◆ **Work item**
According to the statistics study guide below, what is the term for a numerical summary of a population?

◆ **Source passage**

------

BackChapter 1: Data Collection – Foundations of Statistical Study
Study Guide - Smart Notes
Tailored notes based on your materials, expanded with key definitions, examples, and context.
Data Collection and Statistical Thinking
Introduction to Statistics
Statistics is the science of collecting, organizing, analyzing, and interpreting data to make decisions. Data are facts or propositions used to draw conclusions or make decisions, and they describe characteristics of individuals. A key aspect of data is variability, which refers to the differences observed among individuals or measurements.
Population: The entire group of individuals to be studied.
Individual: A person or object that is a member of the population.
Sample: A subset of the population that is being studied.

Descriptive statistics involve organizing and summarizing data using numerical summaries, tables, and graphs. Inferential statistics use methods that take results from a sample, extend them to the population, and measure the reliability of the result. A statistic is a numerical summary based on a sample, while a parameter is a numerical summary of a population.

Types of Variables and Data
Qualitative and Quantitative Variables
Variables are characteristics of individuals within the population. They can be classified as:
Qualitative (Categorical) Variables: Classify individuals based on some attribute or characteristic (e.g., gender, hair color).
Quantitative Variables: Provide numerical measures of individuals. The values can be added or subtracted and provide meaningful results (e.g., height, age).

Discrete and Continuous Variables
Quantitative variables can be further classified as:
Discrete Variables: Have either a finite or countable number of possible values (e.g., number of children).
Continuous Variables: Have an infinite number of possible values that are not countable, often measured (e.g., height, weight).

------

◆ **Supplied data**
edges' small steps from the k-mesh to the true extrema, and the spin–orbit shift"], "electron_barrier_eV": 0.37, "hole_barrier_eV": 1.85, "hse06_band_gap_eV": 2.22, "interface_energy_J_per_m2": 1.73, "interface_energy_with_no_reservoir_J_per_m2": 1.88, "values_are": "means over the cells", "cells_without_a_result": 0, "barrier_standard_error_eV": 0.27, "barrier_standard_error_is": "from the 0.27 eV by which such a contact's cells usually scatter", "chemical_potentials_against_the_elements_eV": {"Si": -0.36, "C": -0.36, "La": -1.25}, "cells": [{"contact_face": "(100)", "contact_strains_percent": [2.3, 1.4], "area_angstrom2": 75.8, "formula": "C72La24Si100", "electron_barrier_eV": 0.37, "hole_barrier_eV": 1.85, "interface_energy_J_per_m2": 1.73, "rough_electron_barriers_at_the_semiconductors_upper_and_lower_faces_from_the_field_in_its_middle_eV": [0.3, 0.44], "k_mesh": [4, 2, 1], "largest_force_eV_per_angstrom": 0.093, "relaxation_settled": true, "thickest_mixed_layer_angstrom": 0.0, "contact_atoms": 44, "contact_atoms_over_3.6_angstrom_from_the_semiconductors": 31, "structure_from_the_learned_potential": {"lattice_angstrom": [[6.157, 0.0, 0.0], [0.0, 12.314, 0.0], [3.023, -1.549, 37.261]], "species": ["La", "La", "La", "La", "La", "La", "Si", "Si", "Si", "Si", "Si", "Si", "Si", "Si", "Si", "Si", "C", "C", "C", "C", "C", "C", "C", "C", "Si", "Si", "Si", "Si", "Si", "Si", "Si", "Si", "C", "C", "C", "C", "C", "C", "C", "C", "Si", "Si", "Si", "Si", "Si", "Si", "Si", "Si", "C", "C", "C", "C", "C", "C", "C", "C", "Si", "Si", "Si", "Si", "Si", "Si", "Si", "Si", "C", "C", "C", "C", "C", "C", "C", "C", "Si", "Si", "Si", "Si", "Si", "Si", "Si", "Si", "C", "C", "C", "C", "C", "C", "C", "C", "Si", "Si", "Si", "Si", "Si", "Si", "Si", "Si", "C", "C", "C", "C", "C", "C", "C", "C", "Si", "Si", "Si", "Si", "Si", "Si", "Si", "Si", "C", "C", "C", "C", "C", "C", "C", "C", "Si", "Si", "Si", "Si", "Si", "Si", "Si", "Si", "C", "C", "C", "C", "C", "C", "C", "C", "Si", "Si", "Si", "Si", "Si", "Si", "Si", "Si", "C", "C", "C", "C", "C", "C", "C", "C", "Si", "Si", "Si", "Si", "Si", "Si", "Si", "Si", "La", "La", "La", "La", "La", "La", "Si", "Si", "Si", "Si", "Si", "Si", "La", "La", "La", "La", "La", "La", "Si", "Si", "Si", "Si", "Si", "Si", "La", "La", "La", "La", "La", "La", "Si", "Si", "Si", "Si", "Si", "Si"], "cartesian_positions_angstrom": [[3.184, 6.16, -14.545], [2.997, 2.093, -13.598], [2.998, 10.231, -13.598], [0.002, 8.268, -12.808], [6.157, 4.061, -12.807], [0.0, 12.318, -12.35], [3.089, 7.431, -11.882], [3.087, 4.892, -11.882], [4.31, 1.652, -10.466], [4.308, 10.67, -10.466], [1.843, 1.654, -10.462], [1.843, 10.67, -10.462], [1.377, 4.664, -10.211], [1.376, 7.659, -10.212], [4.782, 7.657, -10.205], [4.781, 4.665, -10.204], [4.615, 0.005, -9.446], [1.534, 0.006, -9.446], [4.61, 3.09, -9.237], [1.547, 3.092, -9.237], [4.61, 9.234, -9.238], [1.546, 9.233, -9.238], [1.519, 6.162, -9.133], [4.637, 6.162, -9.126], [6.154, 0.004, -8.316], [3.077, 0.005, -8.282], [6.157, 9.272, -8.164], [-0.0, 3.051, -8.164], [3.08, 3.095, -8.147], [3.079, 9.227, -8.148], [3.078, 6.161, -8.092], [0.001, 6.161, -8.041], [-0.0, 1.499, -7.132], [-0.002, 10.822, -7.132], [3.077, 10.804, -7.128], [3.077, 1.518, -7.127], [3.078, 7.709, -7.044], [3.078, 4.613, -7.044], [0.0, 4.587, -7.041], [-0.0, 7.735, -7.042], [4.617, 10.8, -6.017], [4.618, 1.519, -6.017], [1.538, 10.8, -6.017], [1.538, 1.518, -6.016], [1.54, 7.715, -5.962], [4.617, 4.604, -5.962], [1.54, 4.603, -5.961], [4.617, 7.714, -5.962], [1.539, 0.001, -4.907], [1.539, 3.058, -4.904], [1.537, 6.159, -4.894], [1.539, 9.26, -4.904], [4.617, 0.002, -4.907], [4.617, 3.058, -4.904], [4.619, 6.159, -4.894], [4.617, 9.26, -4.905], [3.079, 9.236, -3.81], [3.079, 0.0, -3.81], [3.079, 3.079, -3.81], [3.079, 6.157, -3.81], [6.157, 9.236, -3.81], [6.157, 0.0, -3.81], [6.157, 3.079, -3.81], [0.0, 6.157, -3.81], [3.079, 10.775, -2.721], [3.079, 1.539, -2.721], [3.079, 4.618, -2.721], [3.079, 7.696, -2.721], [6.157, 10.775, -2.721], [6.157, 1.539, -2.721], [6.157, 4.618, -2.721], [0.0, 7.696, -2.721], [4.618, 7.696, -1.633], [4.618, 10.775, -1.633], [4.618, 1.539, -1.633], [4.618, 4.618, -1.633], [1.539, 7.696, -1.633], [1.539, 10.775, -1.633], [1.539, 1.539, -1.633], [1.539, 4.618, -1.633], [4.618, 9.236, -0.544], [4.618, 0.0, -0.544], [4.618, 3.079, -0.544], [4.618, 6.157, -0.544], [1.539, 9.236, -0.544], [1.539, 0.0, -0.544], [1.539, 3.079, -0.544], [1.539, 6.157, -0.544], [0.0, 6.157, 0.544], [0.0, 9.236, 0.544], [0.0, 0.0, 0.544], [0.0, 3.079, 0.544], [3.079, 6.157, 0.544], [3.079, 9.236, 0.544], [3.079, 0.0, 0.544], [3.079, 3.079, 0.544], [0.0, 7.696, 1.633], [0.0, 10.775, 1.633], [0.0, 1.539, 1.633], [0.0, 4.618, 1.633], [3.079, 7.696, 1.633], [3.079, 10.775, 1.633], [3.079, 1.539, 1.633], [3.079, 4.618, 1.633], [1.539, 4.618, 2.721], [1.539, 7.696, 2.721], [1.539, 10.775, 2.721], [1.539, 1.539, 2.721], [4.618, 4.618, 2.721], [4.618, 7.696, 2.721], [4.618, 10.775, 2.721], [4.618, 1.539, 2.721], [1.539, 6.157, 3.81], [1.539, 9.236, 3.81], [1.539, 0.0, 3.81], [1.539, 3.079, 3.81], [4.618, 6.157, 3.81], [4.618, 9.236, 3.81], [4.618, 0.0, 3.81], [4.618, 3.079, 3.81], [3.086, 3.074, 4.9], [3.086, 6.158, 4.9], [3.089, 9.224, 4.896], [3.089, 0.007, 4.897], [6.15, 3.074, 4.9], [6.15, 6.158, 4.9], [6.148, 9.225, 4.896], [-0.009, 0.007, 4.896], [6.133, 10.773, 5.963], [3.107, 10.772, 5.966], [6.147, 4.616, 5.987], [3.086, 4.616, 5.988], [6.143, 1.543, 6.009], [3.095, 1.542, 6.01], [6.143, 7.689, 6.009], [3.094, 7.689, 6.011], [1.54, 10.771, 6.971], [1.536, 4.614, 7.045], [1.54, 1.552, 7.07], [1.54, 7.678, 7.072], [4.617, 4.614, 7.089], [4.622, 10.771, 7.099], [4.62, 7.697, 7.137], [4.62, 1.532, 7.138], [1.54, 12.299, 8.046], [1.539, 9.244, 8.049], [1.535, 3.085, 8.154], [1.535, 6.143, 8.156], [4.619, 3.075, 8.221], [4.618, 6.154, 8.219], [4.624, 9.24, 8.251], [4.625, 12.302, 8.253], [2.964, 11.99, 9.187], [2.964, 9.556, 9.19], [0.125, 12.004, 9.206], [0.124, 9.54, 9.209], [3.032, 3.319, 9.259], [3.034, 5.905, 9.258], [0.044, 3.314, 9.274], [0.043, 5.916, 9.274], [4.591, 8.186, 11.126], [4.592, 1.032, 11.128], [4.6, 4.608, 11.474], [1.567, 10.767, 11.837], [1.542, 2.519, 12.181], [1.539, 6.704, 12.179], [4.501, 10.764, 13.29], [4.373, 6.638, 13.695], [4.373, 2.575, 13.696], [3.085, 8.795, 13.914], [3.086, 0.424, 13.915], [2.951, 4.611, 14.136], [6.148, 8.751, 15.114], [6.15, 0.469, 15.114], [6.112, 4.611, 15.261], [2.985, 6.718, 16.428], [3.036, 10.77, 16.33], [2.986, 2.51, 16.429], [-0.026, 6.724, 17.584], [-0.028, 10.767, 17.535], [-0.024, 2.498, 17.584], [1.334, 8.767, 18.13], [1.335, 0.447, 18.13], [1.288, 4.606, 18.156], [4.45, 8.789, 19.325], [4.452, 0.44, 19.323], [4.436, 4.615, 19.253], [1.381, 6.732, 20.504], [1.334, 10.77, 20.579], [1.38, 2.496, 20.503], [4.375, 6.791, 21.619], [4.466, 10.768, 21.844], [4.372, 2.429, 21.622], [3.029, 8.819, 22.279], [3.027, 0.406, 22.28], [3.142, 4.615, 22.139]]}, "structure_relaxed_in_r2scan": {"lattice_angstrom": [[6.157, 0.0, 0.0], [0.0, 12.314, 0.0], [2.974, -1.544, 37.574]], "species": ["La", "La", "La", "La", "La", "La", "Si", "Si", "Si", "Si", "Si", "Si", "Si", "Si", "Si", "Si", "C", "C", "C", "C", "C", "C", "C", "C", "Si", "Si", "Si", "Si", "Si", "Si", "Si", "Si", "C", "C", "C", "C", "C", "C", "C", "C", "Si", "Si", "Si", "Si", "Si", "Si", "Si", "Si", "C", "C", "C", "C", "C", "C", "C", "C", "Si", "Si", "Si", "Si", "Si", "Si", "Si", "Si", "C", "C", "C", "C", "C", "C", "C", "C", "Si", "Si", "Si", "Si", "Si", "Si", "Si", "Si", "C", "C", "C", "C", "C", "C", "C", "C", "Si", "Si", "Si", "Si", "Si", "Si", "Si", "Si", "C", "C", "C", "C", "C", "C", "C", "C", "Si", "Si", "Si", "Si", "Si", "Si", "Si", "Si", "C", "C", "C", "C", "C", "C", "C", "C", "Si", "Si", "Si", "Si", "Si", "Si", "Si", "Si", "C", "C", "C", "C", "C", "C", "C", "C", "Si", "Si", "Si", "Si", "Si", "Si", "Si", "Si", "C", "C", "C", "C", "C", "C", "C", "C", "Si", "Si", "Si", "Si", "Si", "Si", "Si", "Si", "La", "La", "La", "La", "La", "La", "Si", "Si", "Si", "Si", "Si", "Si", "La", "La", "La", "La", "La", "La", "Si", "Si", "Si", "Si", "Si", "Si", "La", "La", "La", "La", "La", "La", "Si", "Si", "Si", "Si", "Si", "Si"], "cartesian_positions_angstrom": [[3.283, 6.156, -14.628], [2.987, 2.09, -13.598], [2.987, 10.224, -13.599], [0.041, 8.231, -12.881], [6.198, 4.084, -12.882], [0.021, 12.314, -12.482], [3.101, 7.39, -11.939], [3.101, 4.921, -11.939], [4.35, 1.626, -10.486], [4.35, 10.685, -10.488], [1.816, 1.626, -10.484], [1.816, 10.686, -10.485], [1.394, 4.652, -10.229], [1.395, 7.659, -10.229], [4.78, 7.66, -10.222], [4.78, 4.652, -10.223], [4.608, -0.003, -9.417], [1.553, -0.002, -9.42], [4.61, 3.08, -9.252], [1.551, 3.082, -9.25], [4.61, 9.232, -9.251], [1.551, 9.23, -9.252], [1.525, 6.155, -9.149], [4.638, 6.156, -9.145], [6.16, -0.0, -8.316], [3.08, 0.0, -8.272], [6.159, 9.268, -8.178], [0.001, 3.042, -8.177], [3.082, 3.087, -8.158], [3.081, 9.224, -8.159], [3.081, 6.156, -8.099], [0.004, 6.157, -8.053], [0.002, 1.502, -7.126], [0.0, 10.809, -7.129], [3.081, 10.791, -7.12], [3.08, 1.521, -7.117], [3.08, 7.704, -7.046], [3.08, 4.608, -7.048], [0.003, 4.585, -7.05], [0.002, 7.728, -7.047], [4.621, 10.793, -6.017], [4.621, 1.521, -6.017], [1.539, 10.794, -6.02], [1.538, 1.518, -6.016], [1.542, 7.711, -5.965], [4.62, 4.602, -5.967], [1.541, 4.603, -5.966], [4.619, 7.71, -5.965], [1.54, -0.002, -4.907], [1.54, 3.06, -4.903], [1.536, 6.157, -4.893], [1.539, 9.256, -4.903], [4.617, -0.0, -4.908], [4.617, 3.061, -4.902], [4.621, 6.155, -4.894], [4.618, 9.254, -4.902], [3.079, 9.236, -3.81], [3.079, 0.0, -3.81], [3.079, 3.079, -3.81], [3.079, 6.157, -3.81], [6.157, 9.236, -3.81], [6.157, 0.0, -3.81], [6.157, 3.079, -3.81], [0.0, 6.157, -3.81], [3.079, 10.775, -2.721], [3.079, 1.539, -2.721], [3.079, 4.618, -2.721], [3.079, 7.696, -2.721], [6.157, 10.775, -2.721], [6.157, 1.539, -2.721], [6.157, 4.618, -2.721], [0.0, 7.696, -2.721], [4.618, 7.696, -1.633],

------

◆ **The answer**
A parameter.